I had to unload since I just found out he is going back for Thanksgiving and there will be family and friends invited.  

Have a nice day everyone.  I miss  my late husband and the feeling of belonging .

 

 

Respected Contributor
Posts: 4,536
Registered: ‎12-13-2010

I am so sorry your partner is not including you in family/holiday plans and I understand why you would be very hurt. Have you spoken with him about this? If not, you need to have this conversation.
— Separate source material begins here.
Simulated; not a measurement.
{"formula": "Na2Cu4S3", "space_group": "C2/m", "property": "point defect", "of": {"defect": "Zn on Cu's site", "site": ["Cu", "4i", 0.0896, 0, 0.0079]}, "method": {"name": "HSE06 supercell at one k-point, with the atoms held where r²SCAN left them after a search in PBEsol, and corrected for its size", "program": "VASP 6.6.1, with our DFT code for the band gap and the permittivities, and pydefect 0.10.1 for the correction"}, "notes": ["Only the nearest neighbours are listed, so longer bonds may be left out.", "The remaining notes are on the crystal's structure and ground state.", "r²SCAN puts Cu's and Ag's filled d levels too high, so such a compound's gap is typically 0.6 to 1.1 eV too narrow, and can close."], "caution": "Some of these results are doubtful; see the notes after them.", "values": {"host_band_gap_eV": 0.78}, "structure": {"cell": {"a": 15.959, "b": 3.798, "c": 10.198, "beta": 107.92}, "sites": [["Na", "4i", 0.1688, 0, 0.3423], ["Na", "4i", 0.3122, 0, 0.1573], ["Cu", "4i", 0.0896, 0, 0.0079], ["Cu", "4i", 0.0863, 0, 0.5869], ["Cu", "4i", 0.475, 0, 0.8676], ["Cu", "4i", 0.4843, 0, 0.6178], ["S", "4i", 0.0282, 0, 0.7722], ["S", "4i", 0.3355, 0, 0.8859], ["S", "4i", 0.3509, 0, 0.4554]], "relaxed_in": "r²SCAN", "starting_structure": "a measured one from the Crystallography Open Database"}, "ground_state": {"method": "r²SCAN", "program": "our DFT code", "energy_above_hull_meV_per_atom": 19, "magnetic_order": "none"}, "notes_on_the_results": {"notes": ["Charges from +1 to −1 were calculated, in a supercell of 54 atoms whose images lie 9.8 Å apart. There, at one mean-value k-point, away from Γ, VASP relaxed twelve defect structures with PBEsol, and then, with r²SCAN, the best at each charge that the defect held. A relaxation stops, often at its first step in the second functional, once it is predicted to gain under 4 meV more in the first or 8 meV in the second, and that gain is counted. One that runs out of steps may have up to 50 meV left. The size correction (after Kumagai and Oba) uses a static permittivity of 10.3 to 16.0 by axis, from our DFT code's perturbation theory with r²SCAN. That functional gives this crystal a direct gap of only 0.13 eV, so the permittivity is a rough one, from a coarse k-mesh that avoids the points of high symmetry. Of three sites it is on the one that is lowest at a charge of +1, by 0.10 and 0.14 eV in PBEsol. Its other charges were started only there, and on another site its levels may differ. Of the four sites that Cu has, only three were calculated.", "VASP then ran HSE06 on three of the defect's structures and on the perfect cell, with the atoms held. Those are the states that were stable in r²SCAN or might become so, and the hybrid hasn't tested any other charge. The valence-band top is the perfect cell's highest level, moved by r²SCAN's step from its k-point to the true top, and the gap of 0.8 eV is HSE06's by our DFT code.", "A carrier that is widely spread in r²SCAN isn't shown to be localised in the hybrid. In so small a cell its exchange with itself and the size correction then make its level too deep, so that isn't settled.", "As the Fermi level rises through the gap, the defect's charge goes from +1 to 0, then −1. (+1/0) isn't settled, and came out 0.62 eV above the valence-band top and 0.16 eV below the conduction-band bottom. (0/−1) isn't settled, and came out 0.70 eV above the valence-band top and 0.07 eV below the conduction-band bottom.", "Counting from the valence-band top, the study from r²SCAN's energies, in the same gap, has (+1/−1) unsettled at 0.62 eV.", "At a charge of +1, it has 3 S at 2.34 Å and 5 Cu at 2.63 to 2.83 Å, where Cu had 3 S at 2.30 to 2.33 Å and 5 Cu at 2.66 to 2.81 Å. At a charge of 0, with one unpaired electron, it has 3 S at 2.39 Å and 5 Cu at 2.58 to 2.78 Å, where Cu had 3 S at 2.30 to 2.33 Å and 5 Cu at 2.66 to 2.81 Å. At a charge of −1, it has 3 S at 2.42 Å and 5 Cu at 2.52 to 2.73 Å, where Cu had 3 S at 2.30 to 2.33 Å and 4 Cu at 2.66 to 2.72 Å.", "Not every starting structure settled in the search for a distortion that traps an electron at a charge of +1, so a lower state at a charge of 0 may have been missed."], "on_the_method": {"known_error": "Twenty donors' levels were 0.13 eV from measured ones on average, but the eight deeper than 0.1 eV were 0.3 off and the worst 1.2."}}, "run_times": {"this_property": ["Our DFT code, r²SCAN single point (18 atoms, 36 k-points): 15 s on 4 vCPUs (AMD EPYC).", "Our DFT code, HSE06 single point, 2 runs (18 atoms, 60 k-points): 3.0 to 3.8 min each on 16 vCPUs (AMD EPYC).", "Our DFT code, HSE06 single point with band energies (18 atoms, 60 k-points, bands at 5 k-points): 6.9 min on 16 vCPUs (AMD EPYC).", "Our DFT code, r²SCAN single point with band energies (18 atoms, 60 k-points, bands at 4 k-points): 18 s on 4 vCPUs (AMD EPYC).", "Our DFT code, r²SCAN DFPT permittivity and Born charges with their ground state (18 atoms, 36 k-points): 5.8 min on 16 vCPUs (AMD EPYC).", "Our DFT code, r²SCAN DFPT Γ-point phonons with their ground state (18 atoms, 36 k-points): 30 min on 16 vCPUs (AMD EPYC).", "pydefect, finite-size charge corrections, 14 runs: 2 to 3 s each on 4 vCPUs, summing to 37 s.", "Its runs, timed or not, include those on the perfect crystal, and the semilocal search for the defect's structures."]}}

Best of luck.

Honored Contributor
Posts: 10,620
Registered: ‎09-22-2010

@Calcgirl 

 

I think you need to tell him how you feel.  

Super Contributor
Posts: 457
Registered: ‎03-12-2010

You are not being overly sensitive.  You need to tell him how you feel.

Respected Contributor
Posts: 3,113
Registered: ‎09-30-2010

@Calcgirl   Some grown children are very standoffish when it comes to accepting a parent's choice in partners.  You don't mention how long you and your gentleman friend have been together, which MIGHT have some bearing on their attitudes.  And you might never learn the basis for their attitudes.

 

Just me: I wouldn't let it bother me since you can't change it and marriage has been ruled out by you both.  Only you can control your reaction to their posture.  I would just go along with how things are and see if anything changes.  Meanwhile, I would happily enjoy time with my family, holidays and other times.

 

I wouldn't say you are being overly sensitive, it would sadden me, too;  but just make the best of things as they are if you value the relationship with him.  He may not want to create a "situation" with his children.

 

I'm sure others will have much different, perhaps better, advice than I am offering.  I'm sorry you are missing your late husband and feeling excuded.  Be glad you do have your children who do love, and accept you, and graciously include him.

Honored Contributor
Posts: 9,592
Registered: ‎03-09-2010

I'm so sorry. Holidays are a time when single people often feel very lonely.  Yet, you're not single, but in a relationship.  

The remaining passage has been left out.